In those days Mass was said each Sunday and Holy Day by the priests of St Patricks parish in the chapel of Killingbeck cemetery.
Together with other catholic children in the area I attended the Cross Gates Council School until St Theresa's School was built in 1930.
The Nuns from St Patrick's gave religious instruction to those of us who were attending the local council school each Sunday after Mass.
There was a very enthusiastic young musician by the name of Willie Ryan who played the harmonium in the chapel; he very soon formed a boys' choir. There was a choir practice every Tuesday evening in the chapel, attending during the summer months was not too bad, but attendance on dark winter evenings was a little daunting. Non-the-less we kept up the attendance and managed to master the sung plain chant Mass, the Latin Benediction hymns, the 0 Salutaris , the Tantum Ergo and the Adoremus. We also Learnt many motets including the Jubilto Deo , 0 Sacrum Convivium and the Inclina Ad Me. We also Learned every verse in Latin of the Lenten Hymn Stabat Mater Dolarosa.

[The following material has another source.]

0.8333, 0.5, 0.1694], ["Si", 0.0, 0.8333, 0.1694], ["Si", 0.0, 0.3333, 0.1694], ["C", 1.0, 0.5, 0.1833], ["C", 0.1667, 0.8333, 0.1833], ["C", 0.0, 0.0, 0.1833], ["C", 0.1667, 0.3333, 0.1833], ["C", 0.3333, 0.6667, 0.1833], ["C", 0.3333, 0.1667, 0.1833], ["C", 0.5, 0.5, 0.1833], ["C", 0.6667, 0.8333, 0.1833], ["C", 0.5, 1.0, 0.1833], ["C", 0.6667, 0.3333, 0.1833], ["C", 0.8333, 0.6667, 0.1833], ["C", 0.8333, 0.1667, 0.1833], ["Si", 1.0, 0.5, 0.2258], ["Si", 0.1667, 0.8333, 0.2258], ["Si", 0.0, 0.0, 0.2258], ["Si", 0.1667, 0.3333, 0.2258], ["Si", 0.3333, 0.6667, 0.2258], ["Si", 0.3333, 0.1667, 0.2258], ["Si", 0.5, 0.5, 0.2258], ["Si", 0.6667, 0.8333, 0.2258], ["Si", 0.5, 1.0, 0.2258], ["Si", 0.6667, 0.3333, 0.2258], ["Si", 0.8333, 0.6667, 0.2258], ["Si", 0.8333, 0.1667, 0.2258], ["C", 0.1667, 0.6667, 0.2399], ["C", 0.3333, 0.0, 0.2399], ["C", 0.1667, 0.1667, 0.2399], ["C", 0.3333, 0.5, 0.2399], ["C", 0.5, 0.8333, 0.2399], ["C", 0.5, 0.3333, 0.2399], ["C", 0.6667, 0.6667, 0.2399], ["C", 0.8333, 0.0, 0.2399], ["C", 0.6667, 0.1667, 0.2399], ["C", 0.8333, 0.5, 0.2399], ["C", 0.0, 0.8333, 0.2399], ["C", 0.0, 0.3333, 0.2399], ["H", 0.1667, 0.6667, 0.2639], ["H", 0.3333, 0.0, 0.2639], ["H", 0.1667, 0.1667, 0.2639], ["H", 0.3333, 0.5, 0.2639], ["H", 0.5, 0.8333, 0.2639], ["H", 0.5, 0.3333, 0.2639], ["H", 0.6667, 0.6667, 0.2639], ["H", 0.8333, 0.0, 0.2639], ["H", 0.6667, 0.1667, 0.2639], ["H", 0.8333, 0.5, 0.2639], ["H", 0.0, 0.8333, 0.2639], ["H", 0.0, 0.3333, 0.2639], ["O", 0.7705, 0.2816, 0.9112], ["O", 0.1502, 0.4908, 0.8528], ["O", 0.8971, 0.1623, 0.7627], ["Hf", 0.0419, 0.184, 0.6809], ["O", 0.2566, 0.2416, 0.7547], ["O", 0.8511, 0.679, 0.6526], ["O", 0.6822, 0.0956, 0.8278], ["O", 0.1461, 0.8357, 0.9651], ["O", 0.7479, 0.2003, 0.7214], ["O", 0.9669, 0.0565, 0.9119], ["Hf", 0.5329, 0.42, 0.8764], ["Hf", 0.5147, 0.3626, 0.6812], ["O", 0.5518, 0.9053, 0.7084], ["O", 0.8571, 0.0129, 0.7039], ["Hf", 0.7403, 0.194, 0.8684], ["O", 0.6504, 0.4389, 0.7184], ["Dy", 0.6091, 0.6795, 0.801], ["Dy", 0.4784, 0.6669, 0.685], ["O", 0.4695, 0.9907, 0.6513], ["O", 0.0796, 0.3348, 0.7129], ["O", 0.9393, 0.537, 0.72], ["O", 0.4902, 0.1745, 0.6993], ["Dy", 0.2294, 0.5721, 0.8048], ["O", 0.1342, 0.0841, 0.867], ["Hf", 0.0377, 0.6586, 0.6815], ["Hf", 0.0621, 0.8449, 0.8119], ["O", 0.633, 0.5494, 0.8411], ["O", 0.1723, 0.3257, 0.9049], ["O", 0.701, 0.7121, 0.7124], ["Hf", 0.1655, 0.1688, 0.9342], ["O", 0.9971, 0.4944, 0.9639], ["O", 0.9951, 0.8134, 0.7666], ["Hf", 0.1356, 0.0129, 0.7465], ["O", 0.325, 0.9783, 0.9028], ["O", 0.4957, 0.5192, 0.9619], ["Hf", 0.2683, 0.4282, 0.7382], ["O", 0.4711, 0.752, 0.8295], ["O", 0.1723, 0.0486, 0.7935], ["O", 0.3892, 0.429, 0.7032], ["Hf", 0.7828, 0.004, 0.9312], ["O", 0.1502, 0.8271, 0.65], ["Dy", 0.312, 0.5148, 0.9312], ["O", 0.0143, 0.7725, 0.8589], ["Hf", 0.667, 0.6433, 0.9348], ["O", 0.1213, 0.4585, 0.765], ["Hf", 0.3694, 0.8306, 0.7363], ["O", 0.2911, 0.9541, 0.8329], ["Dy", 0.5674, 0.2286, 0.7463], ["O", 0.7318, 0.8069, 0.9047], ["O", 0.3375, 0.6612, 0.6514], ["Hf", 0.1348, 0.2879, 0.8604], ["O", 0.7014, 0.5043, 0.9093], ["O", 0.0111, 0.02, 0.9638], ["Dy", 0.8768, 0.0831, 0.808], ["O", 0.7012, 0.8885, 0.7779], ["O", 0.3357, 0.6902, 0.9015], ["Hf", 0.0233, 0.5821, 0.86], ["O", 0.1654, 0.3212, 0.6504], ["O", 0.4962, 0.5625, 0.9004], ["O", 0.8916, 0.8876, 0.8236], ["O", 0.8212, 0.6435, 0.9617], ["O", 0.5465, 0.016, 0.7604], ["Hf", 0.8118, 0.6281, 0.736], ["Dy", 0.715, 0.4247, 0.8098], ["Dy", 0.2324, 0.7797, 0.9296], ["O", 0.8375, 0.407, 0.8513], ["O", 0.6606, 0.3307, 0.6527], ["O", 0.5513, 0.2278, 0.868], ["O", 0.6702, 0.3382, 0.9628], ["O", 0.5199, 0.511, 0.6511], ["O", 0.1791, 0.3233, 0.9632], ["O", 0.3743, 0.2489, 0.9065], ["Dy", 0.5235, 0.7703, 0.8777], ["O", 0.6818, 0.8284, 0.9614], ["Dy", 0.4698, 0.947, 0.8073], ["O", 0.8582, 0.1703, 0.6524], ["Dy", 0.5086, 0.1655, 0.9313], ["O", 0.2288, 0.771, 0.7017], ["O", 0.1207, 0.2657, 0.8145], ["Hf", 0.8401, 0.8364, 0.6798], ["O", 0.8217, 0.1473, 0.9629], ["O", 0.3518, 0.3129, 0.8476], ["O", 0.0031, 0.5082, 0.6516], ["O", 0.4976, 0.2636, 0.7939], ["Dy", 0.6595, 0.1329, 0.6762], ["Dy", 0.2821, 0.0008, 0.6824], ["O", 0.0214, 0.6017, 0.9061], ["O", 0.996, 0.0006, 0.6512], ["Hf", 0.3229, 0.0876, 0.8677], ["Hf", 0.9329, 0.3609, 0.7429], ["O", 0.348, 0.1896, 0.6515], ["O", 0.6742, 0.8243, 0.6525], ["O", 0.3271, 0.1629, 0.9623], ["O", 0.7234, 0.5875, 0.7777], ["O", 0.7858, 0.3624, 0.7708], ["O", 0.9749, 0.7921, 0.7054], ["O", 0.3117, 0.7721, 0.7792], ["O", 0.3851, 0.4905, 0.7863], ["O", 0.1449, 0.0923, 0.7036], ["Hf", 0.3104, 0.2734, 0.7991], ["Hf", 0.7236, 0.0029, 0.7397], ["O", 0.6527, 0.0041, 0.8959], ["O", 0.9169, 0.167, 0.8591], ["O", 0.3146, 0.6701, 0.9633], ["O", 0.0568, 0.6447, 0.8154], ["Hf", 0.8512, 0.4663, 0.9331], ["Dy", 0.9215, 0.9008, 0.8725], ["O", 0.3722, 0.6424, 0.7305], ["O", 0.2983, 0.9906, 0.7376], ["O", 0.4859, 0.9961, 0.9613]]}, "definitions": "The barrier for holes is the channel's valence edge less the insulator's, and that for electrons is the insulator's conduction edge less the channel's. By our own rule, the glass's valence edge passes over one filled level for every 20 anions, which in oxides usually puts it 0.2 to 0.7 eV under the highest, and with nitrogen can put it further. Its conduction edge passes over up to as many empty levels that are spread over fewer than ten atoms.", "run_times": ["r²SCAN and HSE06 on the channel's crystal in our DFT code (8 atoms): 8 s on 16 vCPUs (Intel Xeon).", "melt, quench and vibrations of the glass with PET-MAD, 6 runs (98 atoms): 1,122 to 1,716 s each on 4 vCPUs (AMD EPYC, Intel Xeon).", "r²SCAN relaxation of the glass in our DFT code, 6 runs (98 atoms): 154 to 980 s each on 16 vCPUs (Intel Xeon).", "levels of the glass in our DFT code, once with HSE06 and twice with dielectric-dependent PBE0, 6 runs (98 atoms): 552 to 816 s each on 16 vCPUs (AMD EPYC, Intel Xeon).", "melt and quench of the insulator on the channel with PET-MAD, 10 runs (278 atoms): 768 to 1,799 s each on 16 vCPUs (AMD EPYC, Intel Xeon).", "r²SCAN relaxation of the stack in our DFT code, 10 runs (374 atoms): 291 to 615 s each on 16 vCPUs (AMD EPYC, Intel Xeon)."]}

At That time the Cemetery Chapel did not have electricity installed, the chapel was illuminated by oil lamps for the evening Choir practices and the midnight masses at Christmas. Willie had quite an accomplished choir by the time we moved to the newly built St Theresa's School Chapel in 1930.

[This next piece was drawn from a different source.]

"on_the_relaxed_bare_face": "each element's outermost atom lies at a depth of 0.0 Å for Br, 1.6 Å for Pr and 2.8 Å for O", "note": "The lattice lengths are the unstrained crystal's, and the bare levels the strained film's.", "hse06_gap_eV": 5.38, "r2scan_rvv10_gap_without_spin_orbit_coupling_eV": 4.8, "spin_orbit_coupling_included": true, "bare_ionisation_energy_eV": 7.71, "bare_electron_affinity_eV": 2.34}, "fit": "4 cells of PrOBr(001) on 2 of MgMoN₂(10-12), with [110] along [1-210], in 67.7 Å² and 232 atoms; the film is strained by +0.4% and +0.2% in the plane and −0.2% along its normal", "values": {"valence_offset_eV": -3.0, "conduction_offset_eV": 1.09, "work_of_separation_J_per_m2": 0.65, "shortest_distance_across_A": 2.45, "interface_dipole_eV": 0.1, "alignment": "straddling (type I), with the lower conduction edge in MgMoN₂ and the higher valence edge in MgMoN₂"}, "standard_errors": {}, "definitions": {"valence_offset_eV": "The film's valence edge less the substrate's.", "conduction_offset_eV": "The film's conduction edge less the substrate's.", "work_of_separation_J_per_m2": "The energy to part the interface into two relaxed slabs, with the film still strained.", "shortest_distance_across_A": "The shortest distance between an atom of the substrate and one of the film.", "interface_dipole_eV": "How far joining raises the film's levels against the substrate's, from where a common vacuum level puts them."}, "search": ["the learned potential PET-MAD, with D3's dispersion, relaxed 32 placings, and has a work of separation of 0.71 J/m² for this one", "MgMoN₂ ends, before relaxing and in one cell of its face, in N, MoN at 1.1 Å, Mg₂N at 1.4 Å, Mo at 1.7 Å", "PrOBr ends, before relaxing and in one cell of its face, in Br, Pr at 1.5 Å, O₂ at 2.7 Å", "the potential has no spin, and was given La in place of Pr"], "other_endings": [], "bonding": "shortest distance across 2.45 Å (Pr–N, the film's atom first); contacts within 1.17 times their covalent radii and 0.7 Å of both atoms' shortest: Pr–N 3.0 per nm² at 2.45–2.68 Å, Br–Mg 4.4 per nm² at 2.62–2.71 Å, Br–Mo 3.0 per nm² at 2.71–3.08 Å", "structure": {"cell_A": [[5.813, 0.0, 0.0], [0.0, 11.648, 0.0], [0.0, 0.0, 60.48]], "symbols": "N Mo N Mg Mg N Mo N N Mo N Mg Mg N Mo N N Mo N Mg Mg N Mo N N Mo N Mg Mg N Mo N N Mo N Mg Mg N Mo N N Mo N Mg Mg N Mo N N Mo N Mg Mg N Mo N N Mo N Mg Mg N Mo N N Mo N Mg Mg N Mo N N Mo N Mg Mg N Mo N N Mo N Mg Mg N Mo N N Mo N Mg Mg N Mo N N Mo N Mg Mg N Mo N N Mo N Mg Mg N Mo N N Mo N Mg Mg N Mo N N Mo N Mg Mg N Mo N N Mo N Mg Mg N Mo N N Mo N Mg Mg N Mo N N Mo N Mg Mg N Mo N N Mo N Mg Mg N Mo N Br Pr O O Pr Br Br Pr O O Pr Br Br Pr O O Pr Br Br Pr O O Pr Br Br Pr O O Pr Br Br Pr O O Pr Br Br Pr O O Pr Br Br Pr O O Pr Br Br Pr O O Pr Br Br Pr O O Pr Br Br Pr O O Pr Br Br Pr O O Pr Br", "substrate_atoms": 160, "positions_from_the_learned_potential_A": [[1.45, 8.85, 7.89], [1.46, 10.31, 8.88], [5.81, 0.19, 8.86], [1.45, 1.77, 9.04], [5.81, 7.7, 8.95], [0.0, 3.38, 9.23], [1.46, 4.8, 9.65], [0.0, 9.61, 10.2], [1.46, 6.78, 10.35], [0.0, 11.52, 11.09], [1.46, 1.38, 11.23], [0.0, 2.89, 11.39], [1.45, 8.72, 11.41], [1.46, 4.5, 11.58], [0.0, 6.05, 11.75], [1.45, 10.71, 12.38], [0.0, 7.92, 12.73], [1.45, 0.94, 13.29], [0.0, 2.47, 13.48], [1.45, 4.03, 13.66], [0.0, 9.86, 13.66], [0.0, 5.6, 13.84], [1.45, 7.13, 14.04], [0.0, 0.14, 14.6], [1.45, 9.02, 14.99], [0.0, 2.03, 15.55], [1.45, 3.56, 15.75], [0.0, 5.12, 15.93], [1.45, 10.95, 15.93], [1.45, 6.69, 16.11], [0.0, 8.22, 16.31], [1.45, 1.23, 16.87], [-0.0, 10.11, 17.26], [1.45, 3.12, 17.82], [0.0, 4.64, 18.02], [1.45, 6.21, 18.2], [0.0, 0.39, 18.2], [-0.0, 7.78, 18.38], [1.45, 9.3, 18.58], [0.0, 2.31, 19.14], [1.45, 11.19, 19.53], [-0.0, 4.2, 20.09], [1.45, 5.73, 20.29], [0.0, 7.3, 20.47], [1.45, 1.47, 20.47], [1.45, 8.86, 20.65], [0.0, 10.39, 20.85], [1.45, 3.4, 21.41], [2.91, 0.63, 21.8], [1.45, 5.29, 22.36], [0.0, 6.82, 22.56], [1.45, 8.39, 22.74], [0.0, 2.56, 22.74], [2.91, 9.95, 22.92], [1.45, 11.48, 23.12], [0.0, 4.49, 23.68], [1.45, 1.72, 24.07], [2.91, 6.38, 24.63], [1.45, 7.91, 24.83], [0.0, 9.47, 25.01], [1.45, 3.65, 25.01], [1.45, 11.04, 25.18], [5.81, 0.92, 25.38], [1.45, 5.57, 25.95], [2.91, 2.81, 26.32], [1.45, 7.45, 26.9], [5.81, 9.0, 27.07], [1.46, 10.6, 27.26], [5.81, 4.75, 27.28], [2.9, 0.49, 27.44], [1.45, 1.99, 27.6], [0.0, 6.71, 28.27], [1.47, 3.91, 28.61], [2.91, 8.64, 29.01], [1.45, 10.06, 29.37], [5.81, 0.02, 29.58], [1.38, 5.83, 29.62], [1.45, 1.57, 29.7], [5.81, 3.19, 29.9], [2.9, 3.69, 31.52], [4.36, 8.85, 7.89], [4.36, 10.31, 8.88], [2.91, 0.19, 8.86], [4.36, 1.77, 9.04], [2.91, 7.7, 8.95], [2.91, 3.38, 9.23], [4.37, 4.8, 9.65], [2.91, 9.61, 10.2], [4.36, 6.78, 10.35], [2.91, 11.52, 11.09], [4.36, 1.38, 11.23], [2.91, 2.89, 11.39], [4.36, 8.72, 11.41], [4.36, 4.5, 11.58], [2.91, 6.05, 11.75], [4.36, 10.71, 12.38], [2.91, 7.92, 12.73], [4.36, 0.94, 13.29], [2.91, 2.47, 13.48], [4.36, 4.03, 13.66], [2.91, 9.86, 13.66], [2.91, 5.6, 13.84], [4.36, 7.13, 14.04], [2.91, 0.14, 14.6], [4.36, 9.02, 14.99], [2.91, 2.03, 15.55], [4.36, 3.56, 15.75], [2.91, 5.12, 15.93], [4.36, 10.95, 15.93], [4.36, 6.69, 16.11], [2.91, 8.22, 16.31], [4.36, 1.23, 16.87], [2.91, 10.11, 17.26], [4.36, 3.12, 17.82], [2.91, 4.64, 18.02], [4.36, 6.21, 18.2], [2.91, 0.39, 18.2], [2.91, 7.78, 18.38], [4.36, 9.3, 18.58], [2.91, 2.31, 19.14], [4.36, 11.19, 19.53], [2.91, 4.2, 20.09], [4.36, 5.73, 20.29], [2.91, 7.3, 20.47], [4.36, 1.47, 20.47], [4.36, 8.86, 20.65], [2.91, 10.39, 20.85], [4.36, 3.4, 21.41], [5.81, 0.63, 21.8], [4.36, 5.29, 22.36], [2.91, 6.82, 22.56], [4.36, 8.39, 22.74], [2.91, 2.56, 22.74], [5.81, 9.95, 22.92], [4.36, 11.48, 23.12], [2.91, 4.49, 23.68], [4.36, 1.72, 24.07], [5.81, 6.38, 24.63], [4.36, 7.91, 24.83], [2.91, 9.47, 25.01], [4.36, 3.65, 25.01], [4.36, 11.04, 25.18], [2.91, 0.92, 25.38], [4.36, 5.57, 25.95], [0.0, 2.81, 26.32], [4.36, 7.45, 26.9], [2.91, 9.01, 27.08], [4.36, 10.6, 27.26], [2.91, 4.76, 27.29], [5.81, 0.48, 27.44], [4.37, 1.99, 27.6], [2.91, 6.7, 28.29], [4.34, 3.91, 28.61], [0.0, 8.67, 29.03], [4.36, 10.06, 29.37], [2.91, 11.62, 29.66], [4.43, 5.83, 29.62], [4.36, 1.57, 29.7], [2.91, 3.0, 29.91], [5.81, 4.82, 30.83], [2.91, 8.37, 52.59], [2.91, 5.46, 50.99], [1.46, 6.91, 49.78], [4.37, 6.91, 49.79], [2.91, 8.37, 48.57], [2.91, 5.45, 47.07], [2.91, 8.37, 45.06], [2.91, 5.46, 43.57], [1.45, 6.91, 42.39], [4.36, 6.91, 42.39], [2.91, 8.36, 41.21], [2.91, 5.45, 39.71], [2.91, 8.37, 37.71], [2.91, 5.45, 36.09], [1.45, 6.89, 34.88], [4.38, 6.89, 34.88], [2.91, 8.48, 33.92], [2.91, 6.78, 31.51], [2.91, 2.54, 52.59], [2.91, 11.28, 50.99], [1.46, 1.09, 49.78], [4.37, 1.09, 49.79], [2.91, 2.54, 48.57], [2.91, 11.28, 47.07], [2.91, 2.54,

Early in 1930 the parish of St Theresa Was formed with Fr Patrick O'Halloren as the first parish priest. His first Presbytery was at No 152 Austhorpe Road. Sunday Mass was continued to be said in the Cemetery chapel with the addition of Mass being said in the Station Hotel on Station Road until the School I Chapel was opened in September 1930. Sunday and Holy day masses were continued to be said in the Killingbeck Cemetery Chapel into the late 1940s.